Assignment: In the forum thread on the extended Euclidean algorithm, the reply beginning "Not being familiar with the algorithm in question" criticizes how the assignments are written. In one to three sentences, explain why that reply says putting all the assignments on one line hurt readability.

START Extract provided

Extended Euclidean algorithm

Question 1

I have programmed the extended euclidean algorithm. Is this a good approach?

def ext_ggT(a, b):
 x,y, u,v = 0,1, 1,0
 while a != 0:
 q, r = b//a, b%a
 m, n = x-u*q, y-v*q
 b,a, x,y, u,v = a,r, u,v, m,n
 gcd = b
 return gcd, x, y

Question 2

Close voters, just because you don't know what the extended Euclidean algorithm is doesn't mean that the question is unclear. I don't close C questions because I don't know C and it's 'unclear' to me.

Question 3

Is this a good approach? approach to what exactly? Or do you want opinions if you coded it well, advice how to code it better?

Question 4

I guess advice... There are always more efficient ways of doing it, so I wanted some feedback. I have a book for computer science in which I found the theory of the algorithm and with it I programmed this function.

Question 5

For what it's worth, as a number theorist, I found this a very clear transcription in code of how I would think of the problem.

Question 6

Looks good to me. I would add a comment explaining the return value and the Bezout identity.

Question 7

Not being familiar with the algorithm in question, it was very non-obvious to me what the code did, and in general I think it's good to write code in such a way that it's comprehensible with minimal reasonable effort even if the reader isn't a domain expert (i.e. they should be able to look up documentation, look at your code, and see how the two relate). The main hindrances I faced were:

It wasn't immediately obvious that x, y, u, v represented two distinct series (where u was always a prior value of x, etc). In general there are a lot of variables in this code to keep track of, and not a lot of explanation of what they're all for.
Dependencies between the different values likewise were not obvious. Having all the assignments smushed onto one line made it hard to discern this visually; it's nice to use compact tuple assignments when the relationships are obvious, but it doesn't necessarily always improve readability.
There're no doc/comments explaining what's going on.
The name ext_ggT doesn't follow Python's snake_case naming convention and is a bit cryptic.

After reading the wiki link (thx Peilon) I was able to sort of reverse-engineer it and then I made some changes so that the code matches up more with my understanding based on the wiki article (and is commented so that anyone looking at this code side by side with the wiki article will immediately see what goes with what).

from collections import deque
from typing import Tuple
def extended_euclidean(a: int, b: int) -> Tuple[int, int, int]:
 """

END Extract provided
START Data under study

Predictions of a model fitted to DFT for real and hypothetical materials

La3Ba4F17 [No. 11] / ML-r²SCAN / energy distance from the lowest conduction band to the next: 0.0 eV
B22H24O2 [No. 4] / ML-r2SCAN+rVV10 shifted to the HSE06 gap / birefringence in the long-wavelength limit: 0.06
Al10Ga2Hf [No. 63] / ML-r²SCAN / ρλ: 15 ×10⁻¹⁶ Ω m²
MnAgF6 [No. 163] / ML-r²SCAN / ∂Eg/∂p: -12 meV/GPa
ZnGeTeS6 [No. 149] / ML-r²SCAN / maximum longitudinal piezoelectric voltage coefficient: 43 mV m/N
Y2Sr3P4 [No. 15] / ML-r²SCAN / energy distance from the lowest conduction band to the next: 0.1 eV
Ag4Au9Ga13 [P-6m2] / ML-r²SCAN / ρλ: 16 ×10⁻¹⁶ Ω m²
IrCoS4 [No. 14] / ML-r2SCAN+rVV10 / N(EF) with SOC: 0.14 per eV per atom
amorphous Si88H12 oxynitride with 10% N / ML-r2SCAN+rVV10 (remark: a learned potential made the glass) / average bond length: 1.63 Å
MgNiGeO9As2 [No. 62] / ML-r2SCAN+U / energy separation to the next conduction band of the same spin: 0.6 eV
Ta2Sb5Ru [No. 55] / ML-r²SCAN / mean interband ε″ (800–2500 nm): 25
Al5CuTmO10 [No. 72] / ML-r²SCAN / C66: 107 GPa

According to ML-r2SCAN+rVV10, TaN (10-11) [P-62m] on top of AlInN2 (100) [wurtzite (11-20)] has a shortest distance across of 1.9 Å.

According to ML-DFT-r2SCAN, NbPd9Al2 [P4/mmm, No. 123] has an absorption of a small sphere in water (400 to 700 nm) of 10 μm²/μm³.

At the ML-r2SCAN + spin-orbit coupling level, Cs4Nd3YSe4S4 [C2, No. 5] shows a valence spin splitting of 0.1 meV.

According to ML-r2SCAN+rVV10, C28H22Cd3O20As4 [P-1, No. 2] has an elastic constant (C33) of 44 GPa.

According to ML-DFT-HSE06, Sb16SnO19(SO3)7 [P1] has an estimated band gap with spin-orbit coupling of 3.6 eV.

According to ML-r2SCAN shifted to the HSE06 gap, AlP2O6F [C2/c] has a Abbe number of 97.

According to ML-r2SCAN + spin-orbit coupling, Y3Nb2AsS4O8 [Pnna, No. 52] has a valence spin splitting coefficient α of 0.000 eV Å.

At the ML-r2SCAN+rVV10 shifted to the HSE06 gap level, FrSn2Br5 [I4/mcm, No. 140] shows a refractive index at 589 nm (across c) of 2.4.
Output of a DFT surrogate for possibly hypothetical materials (not first-principles results)

Within ML-r2SCAN meta-GGA, Cu₃P₁₁ (Cm, no. 8) (temperature: 300) is found to have an average lattice thermal conductivity κ_L at 300 K without isotope scattering (Boltzmann transport equation, r2SCAN) of 3.9 W/(m·K).

Within ML-r2SCAN meta-GGA, NaBa₂B₅O₁₀ (P2₁/m, no. 11) (at 300 K) is found to have a κ_L (isotopically pure) of 1.59 W/(m·K).

Na₂Zn₂O₃ (P4₃2₁2, no. 96) was studied in ML-r2SCAN meta-GGA, where its average lattice thermal conductivity κ_L at 300 K without isotope scattering (Boltzmann transport equation, r2SCAN) equals 3.6 W/(m·K).

Within ML-r2SCAN+rVV10, CsLaMgSe₃ (Cmcm, no. 63) (at 300 K) is found to have a κ_L (isotopically pure) of 1.19 W/(m·K).

Ba₂YGeN (P2₁/m, no. 11) (at 300 K) was studied in ML-r2SCAN+rVV10, where its κ_L (isotopically pure) equals 1.89 W/(m·K).

Within ML-r2SCAN meta-GGA, Pt₂HfO₆ (Cmmm, no. 65) (at 300 K) is found to have a κ_L (isotopically pure) of 39 W/(m·K).

Ba₃SrMn₂S₆ (I-42m, no. 121) (at 300 K) was studied in ML-r2SCAN meta-GGA, where its κ_L (isotopically pure) equals 1.86 W/(m·K).

Ba₂TeRh₂O₈ (I-43m, no. 217) (at 300 K) was studied in ML-r2SCAN+U, where its κ_L (isotopically pure) equals 3.6 W/(m·K).

GeSeO (P2₁/c, no. 14) (at 300 K) was studied in ML-r2SCAN+rVV10, where its κ_L (isotopically pure) equals 2.36 W/(m·K).

InGaAsP (I2₁2₁2₁, no. 24) (at 300 K) was studied in ML-r2SCAN+rVV10, where its κ_L (isotopically pure) equals 24.2 W/(m·K).

Ga₃Sn₂Ir₅Se₁₅ (R3m, no. 160) (at 300 K) was studied in ML-r2SCAN meta-GGA, where its κ_L (isotopically pure) equals 4.7 W/(m·K).

Within ML-r2SCAN meta-GGA, Sr₄P₂Te (Fd-3m, no. 227) (at 300 K) is found to have a κ_L (isotopically pure) of 2.65 W/(m·K).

Within ML-r²SCAN, B in Ni at 800 K is found to have a Gibbs energy of GB segregation of -1.59 eV.
amorphous As81Ta19 oxynitride with 40% N was studied in ML-r²SCAN (remark: a learned potential made the glass), where its energy of formation equals -1.41 eV/atom.
the tetragonal Ba2FeUO6 (110) surface (space group No. 139) (from the bulk band edges) was studied in ML-HSE, where its E_vac − E_VBM equals 4.93 eV.
Within ML-r²SCAN, hexagonal CaPdSn (space group No. 186) is found to have a predicted band gap of 0.00 eV.
a Ta2Se contact to monolayer MoTe2 was studied in ML-r2SCAN+rVV10 with HSE06 band edges (remark: this method failed a lab check), where its n-type Schottky barrier height equals 0.30 eV.
Within ML-r²SCAN, glassy Fe43La31Ta26 (remark: a learned potential made the glass) is found to have a mass density (ρ) of 9.03 g/cm3.
Li2Pd4As (space group P4/mmm) was studied in ML-r²SCAN, where its resistivity ρ at 300 K equals 14.9 micro-ohm cm.
Within ML-r2SCAN+D3, As17Se69Te14 glass (remark: a learned potential made the glass) is found to have a predicted bandgap energy with band tails omitted of 1.37 eV.
Within ML-r²SCAN, the rhombohedral MgSnAu (3-1-21) surface (space group No. 146) is found to have a surface formation energy of 0.78 J m-2.
Within ML-r2SCAN+U, monoclinic K2LiPO4 (space group No. 12) is found to have a high-frequency dielectric constant of 2.38.
Within ML-r²SCAN, Sr2BiAlO5 (space group Pc) is found to have a bulk modulus of 65 GPa.
Within ML-r²SCAN, the tetragonal LaPt4 (201) surface (space group No. 127) is found to have a work function of 4.18 eV.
In0.5625Ga0.4375As0.875P0.125/GaAsSb (Sb content 75%) interface, strained to InP (001) / ML-HSE06 with spin–orbit coupling (remark: this method failed a lab check) / conduction band discontinuity ΔE_c (positive if higher in the second layer) 0.59 eV
InNbB2O6 (Pmn21, no. 31) / ML-r2SCAN meta-GGA / ε_∞ (r2SCAN) 3.93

Estimates, from a fitted model

# ML-estimated formation enthalpy [eV/atom]; ML-estimated bulk modulus [GPa]; ML-estimated Debye temperature [K]; ML-estimated volume per atom [Å³]; ML-estimated melting point [K]
LaPtZn (space group P-62m, No. 189) = -0.9 89 190 21.6 1500
GdMg3P3 = -1.1 62 390 21.7 1700
Al23Ca4Pd6 = -0.53 93 430 17.88 1300
Nb6AlIO16 = -2.8 141 450 13.73 1700
MgNNa = -0.54 75 590 13.60 1300
NaNb2I3O4 = -2.0 35.1 200 22.9 1100
Ir17O47 = -0.64 189 430 11.01 1400
Ga2NiPr = -0.67 88 300 19.21 1400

Surrogate-model predictions for materials that may not exist (not calculations).

formula; method; remark; result
amorphous Sc18.6Si17.9O63.6; ML-DFT-r2SCAN; a learned potential made the glass; energy of formation per atom -3.27 eV/atom
Ca2In on ZnO(0001); ML-r²SCAN with HSE06 band edges; this method failed a lab check; electron injection barrier -0.19 eV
Approximate values from a learned model (not calculations):

Q: What does ML-r²SCAN+rVV10 give for cubic CeO₂(110) deposited on tetragonal Zr₃GeO₈(001)?
A: The shortest distance across is 2.2 Å.

Task: estimate the ML-r²SCAN+rVV10 result for orthorhombic RuGa₂(001) deposited on cubic CaSe(100).
Answer: shortest distance across 2.7 Å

Output of a DFT surrogate:

* Ba2Ru6ZnSn (space group R-3m): ML-r²SCAN average interband ε₂ between 800 and 2500 nm 42.4
* Al3V4Ga3Ge5Ru8 (space group Cmcm): ML-r²SCAN average interband ε₂ between 800 and 2500 nm 26.3
* La2Pd2Ga3 (space group C2/m): ML-r²SCAN average interband ε₂ between 800 and 2500 nm 41.4
* Ca3Ga4 (space group Cmcm): ML-r²SCAN average interband ε₂ between 800 and 2500 nm 27.1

| crystal | functional | remark | electron barrier [eV] |
|---|---|---|---|
| LaZn on AlGaN2(10-10) | ML-r2SCAN with HSE06 band edges | this method failed a lab check | 1.87 |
According to ML-r²SCAN, dicalcium aluminate (Ca2Al2O5) [P2_12_12_1, orthorhombic] has a bulk modulus B of 123 GPa. At the ML-r²SCAN level, MoCr4V [F-43m] shows a N(EF) of 1.04 per eV per atom. At the ML-r²SCAN level, Lu2Zn2O5 [Pnma, orthorhombic] shows a m*h,∥c of 2.02 mₑ. At the ML-r2SCAN+rVV10 level, As18H36Cl4N8O6Pt [P-1] shows a valence-band density-of-states effective mass of 6.1 mₑ. At the ML-r2SCAN + SOC level, SrY2F8 [C2/m, monoclinic] shows a valence-band spin splitting of 0.00 meV. At the ML-r²SCAN level, Mn6Ge2Sb [P-62m, hexagonal] shows a spectral reflectance R(λ) at 633 nm of 53.7 %. According to ML-r²SCAN, Ba2HfTaP4 [P2/m, monoclinic] has a formation energy with SOC of -1.18 eV atom⁻¹. At the ML-r2SCAN shifted to the HSE06 gap level, Rb6PuS6 [R-3] shows an estimated absorption edge offset above Eg of 0.117 eV. At the ML-r²SCAN level, Ba2Zn4AlGe3 [P-4m2, tetragonal] shows a volume-normalised absorption cross-section of a small spherical particle in water over 400–700 nm of 11.2 μm²/μm³. According to ML-r2SCAN + SOC, Zr2(SO4)3 [P-1, triclinic] has a conduction-band spin-splitting coefficient α of 0.0000 eV Å. According to ML-r²SCAN, CaRuAlGe2 [I-4m2, tetragonal] has an energy of the lowest plasmon mode of 16.6 eV. At the ML-r²SCAN level, KGeIO6 [P312] shows a lattice vibrational free energy at 600 K of -35 meV per atom. According to ML-r²SCAN, strontium dichromate (SrCr2O7) [P2_1, monoclinic] has a maximum thickness-shear-mode (TSM) coupling coefficient k² of 2.2 %. According to ML-r²SCAN, Yb5Cr3F [I4/mcm, tetragonal] has a universal anisotropy index A^U of 0.282. According to ML-r²SCAN, Ca11GaSb9 [Iba2, orthorhombic] has a r2SCAN band gap without spin-orbit coupling of 1.13 eV. According to ML-r2SCAN shifted to the HSE06 gap, CsRbK2Sb2O5 [Cm] has a birefringence in the long-wavelength limit of 0.080.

END Data under study

Answer space: Putting all the assignments on one line made it hard to see the dependencies between the different values. Compact tuple assignments work well when the relationships are obvious, but they don't always make code easier to read.